Hardware, sizing, and capacity

For an initial deployment of a distributed Perforce service, where the commit server acts in a hybrid mode, the commit server uses your current master server hardware. Over time, you might see the performance load on the commit server drop as you add more edge servers. You can reevaluate commit server hardware sizing after the first year of operation.

An edge server handles a significant amount of work for users connected to that edge server. A sensible strategy is to repurpose an existing forwarding replica and monitor the performance load on that hardware. Repurposing a forwarding replica involves the following:

  • Reconfiguring the forwarding replica as an edge server.
  • Creating new workspaces on the edge server or transferring existing workspaces to the edge server. Existing workspaces can be transferred using p4 unload and p4 reload commands.
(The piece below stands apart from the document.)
Crystal, Space group, Theory, Volume [Å3/atom]
CuSc2Se4, Fd-3m, r2SCAN, 23.0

For details, see Migration scenarios.

As you deploy more edge servers, you have the option to deploy fewer edge servers on more powerful hardware, or a to deploy more edge servers, each using less powerful hardware, to service a smaller number of users.

You can also take advantage of replication filtering to reduce the volume of metadata and archive content on an edge server.


An edge server maintains a unique copy of local workspace metadata, which is not shared with other edge servers or with the commit server.

Filtering edge server content can reduce the demands for storage and performance capacity.

As you transition to commit-edge architecture and the commit server is only handling requests from edge servers, you may find that an edge server requires more hardware resources than the commit server.